First, thanks to all my wonderful blog followers and regular readers! I know I don't get a lot of comments, but I see the hits, and I really appreciate them.
The general sentiment (on Twitter, so it must accurately reflect the opinion of the masses, right?) seems to be that 2010, as far as years go, pretty much sucked. It really didn't for me, although it was weird. I moved my practice from the Northside/Perimeter area to Decatur, which cut my commute time by two-thirds or more. It also hit the two-year mark, and I found myself to be very busy, which was a very good thing. On the down side, my triglycerides fell, but then spiked just in time for disability insurance bloodwork (hmmm…), and I hurt my shoulder, which is still bothering me. So, all in all, it's a mixed bag.
One thing I feel guilty for is my lack of blogging, especially over the past few months with the office move and trying to get back into a routine. Trust me, I've been drinking wine, but I've kept all my thoughts to myself except a few that leaked out on Twitter. Apparently I got burned out on a lot of things, including writing.
One of my fellow writing friends misunderstood me when I told him I was taking a week off between Christmas and New Year's and thought I meant from everything, which, he said, would be a good thing considering how I've been feeling. I decided to give it a try, and my week away from work, writing, blogging, and even from Atlanta (we were in Alabama doing family stuff for most of it) gave me some much-needed perspective. Consequently, I've come up with the following problems and the corresponding changes I need to make in my life:
1. My life is out of whack when it comes to the work/life balance.
Moving my office closer to home has backfired in that I now don't have a long commute, so I can stay later, right? Wrong! Things have gotten much better now that I have an awesome adminion (administrative minion for those who are wondering), but I'm still spending way too many hours there, which is leaving me with precious little time and energy for any kind of writing.
Solution: Be more conscious of work/life boundaries and be home within an hour of ending client contacts. I'm also going to start building in transition/relaxation time at the end of the work day so I'm not as likely to bring work home with me.

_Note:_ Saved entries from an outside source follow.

Crystal record: Co2NiPt3 (P-3m1)

This crystal was modelled from Co2NiAl3 (P-3m1; itself made from CoAl by substitution) by replacing Al by Pt.

VASP relaxed the cell in PBE, with PBE PAW potentials (Co, Ni, Pt), a 450 eV cutoff, Gaussian smearing of 0.1 eV. That geometry also served for TPSS (VASP). A copy was also relaxed with the machine-learned potential PET-OMat-S.

Computing times, on virtual CPUs of a shared server
Method | k-points | One run
PBE (VASP) | 10×10×7 | 2.1 min on 6 CPUs
TPSS (VASP) | 10×10×7 | 11 min on 6 CPUs
PET-OMat-S | n/a | under 1 s on 1 CPU
One run is the wall time to compute the 6-atom cell from scratch, at fixed geometry with those k-points, plus any analysis of its bands, orbitals and charges, which differs between methods.

A machine-learned potential finds that this structure, once disturbed, distorts and gains at least 138 meV per atom. The density of states is a broadened average over interpolated bands, and can be 20% or more from the value at the Fermi level itself. Bulk Co2NiPt3 was computed with parallel spins. At its relaxed geometry under PBE, one antiparallel start ends about 85 meV per magnetic atom higher, and no other order was tried.

Formation energy (eV/atom): PBE gives 0.048, PET-OMat-S gives 0.039
Spin moment per atom (μB): PBE gives 0.94, TPSS gives 0.97
Volume per atom (Å³): PBE gives 13.58, PET-OMat-S gives 13.50
Density of states at E_F (states/eV per atom): PBE gives 1.53, TPSS gives 1.26

It has no band gap in PBE, and the states at the Fermi level are mainly Co d and Pt d. The force field EAM disagrees on the volume per atom, giving 12.39 Å³.

At 0 K, PET-OMat-S finds it unstable against strain. In PBE it is unstable against its elements.

data_Co2NiPt3
_symmetry_space_group_name_H-M 'P-3m1'
_symmetry_Int_Tables_number 164
_cell_length_a 4.253
_cell_length_b 4.253
_cell_length_c 5.204
_cell_angle_alpha 90
_cell_angle_beta 90
_cell_angle_gamma 120
loop_
_atom_site_label
_atom_site_fract_x
_atom_site_fract_y
_atom_site_fract_z
Pt1 0.6667 0.3333 0.3489
Pt2 0 0 0
Co1 0.3333 0.6667 0.1509
Ni1 0 0 0.5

Computed properties of In3GaAs3Sb (Amm2)

The starting structure is that of InAs (F-43m), with 1/4 of the In replaced by Ga and 1/4 of the As replaced by Sb in one ordered arrangement.

How was it computed?
We optimised the atoms and lattice with plane-wave PBEsol in our DFT code, keeping the symmetry. For comparison we relaxed it with the machine-learned potential MACE-MPA-0 and r2SCAN+D3(BJ)-ATM (our DFT code).

Computing times, on virtual CPUs of a shared Intel Xeon (Granite Rapids) server
Method | k-points | One run
PBEsol (our DFT code) | 6×4×4 | 2.7 min on 1 CPU
r2SCAN+D3(BJ)-ATM (our DFT code) | 6×4×4 | 82 s on 2 CPUs
HSE06 (VASP) | 4×2×2 | not given
MACE-MPA-0 | n/a | under 1 s on 1 CPU
One run is the wall time to compute the 8-atom cell from scratch, at fixed geometry with those k-points, plus any analysis of its bands, orbitals and charges, which differs between methods.

The hardness isn't simulated, but is estimated as 0.151 times the shear modulus, by Teter's empirical rule. In tests on known covalent crystals, that was typically within 20% of the measured hardness, and at times 50% off. It leaves out the hardening of real samples by alloying, dopants and other defects.

Where are the atoms?
Orthorhombic, Amm2 (No. 38), with a = 4.310 Å, b = 8.629 Å, c = 12.204 Å
Ga 2b (1/2, 0, 0.8763)
As 2a (0, 0, 0.9915), 4e (1/2, 0.262, 0.2547)
In 4d (0, 0.240, 0.1294), 2b (1/2, 0, 0.3638)
Sb 2a (0, 0, 0.5003)

What does the calculation predict?
Formation energy (eV/atom): PBEsol gives −0.131, MACE-MPA-0 gives −0.186
Volume per atom (Å³): PBEsol gives 28.37, MACE-MPA-0 gives 29.93, r2SCAN+D3(BJ)-ATM gives 28.35
Bulk modulus (GPa): PBEsol gives 53, MACE-MPA-0 gives 47, r2SCAN+D3(BJ)-ATM gives 56
Vickers hardness estimate (GPa): PBEsol gives 3.9, MACE-MPA-0 gives 3.0, r2SCAN+D3(BJ)-ATM gives 4.3

It has no band gap in PBEsol. The tight-binding model GFN1-xTB has no result, as it failed a test of convergence.

What is known of its stability?
At 0 K, PBEsol finds no imaginary vibration at the zone centre.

2. Writer's block: it's real.
For me, writer's block is actually writer's overwhelm with lack of sufficient support. I have so much stuff I want to write that I look at it all and say, screw it, I'm going to pet the cat/get on Twitter/read… Not that any of that stuff is bad, only when I use it as a procrastination tool. I also feel like I've gotten stagnant with this blog, and it may have started to bore me.
Solution: Schedule time for writing, make it a priority, and reach out to some of the great people I've met through the Georgia Romance Writers and Village Writers Group. I also need to set daily, weekly, and monthly goals. Finally, I'm going to make some changes to this blog that I've been pondering since last year's Wine Bloggers' Conference. I need to do something to make it stand out, which will make it interesting for me as well. Stay tuned!
I do have to include one highlight... I am now a published author! I had work accepted to two anthologies and even got paid for my contribution to one!
I do feel so much better when I write regularly, just like when I exercise at least three times per week, which brings me to…
3. I feel faaaaaaat!!! And my triglycerides are high.
Even if I wanted to be in denial that I'm not taking as good care of myself as I need to, the blood work doesn't lie. I wrote for my oeno-lution last year that I wasn't going to worry about losing ten pounds, but it seems as though that's not an option anymore.
Solution: Yep, gotta exercise and get the eating back under control, and I really need to work harder at sticking to an average of just one glass of wine per day. Not that I'll give up everything I like, but try more for that moderation thing.
I'm avoiding the word "resolution" this year. People expect to break those. These are changes I really need to make to be a happier, healthier person in 2011. I'll let you know how they go!
4 comments:
writers block is indeed a real thing. don't i know it! and i love your check for $12.50. did you cash it or frame it?
Thanks, Caroline! I cashed it, so that's why there's a picture. It was originally $25, but I had them take the price of the two books I gave my parents and sister for Christmas out and just send me everything together.
Thanks for stopping by!
CD
Average of one glass of wine per day - does that include the first 20-odd years of your life when you weren't drinking wine? If so, then I'd be OK with an average of one per day for your life to date. Otherwise, that seems an unnecessarily harsh "resolution" to make. Besides, red wine is good for your triglyceride levels!
Dan -- LOL! I didn't think about that average. Thanks for reading and commenting. I know it's been a rough day for you.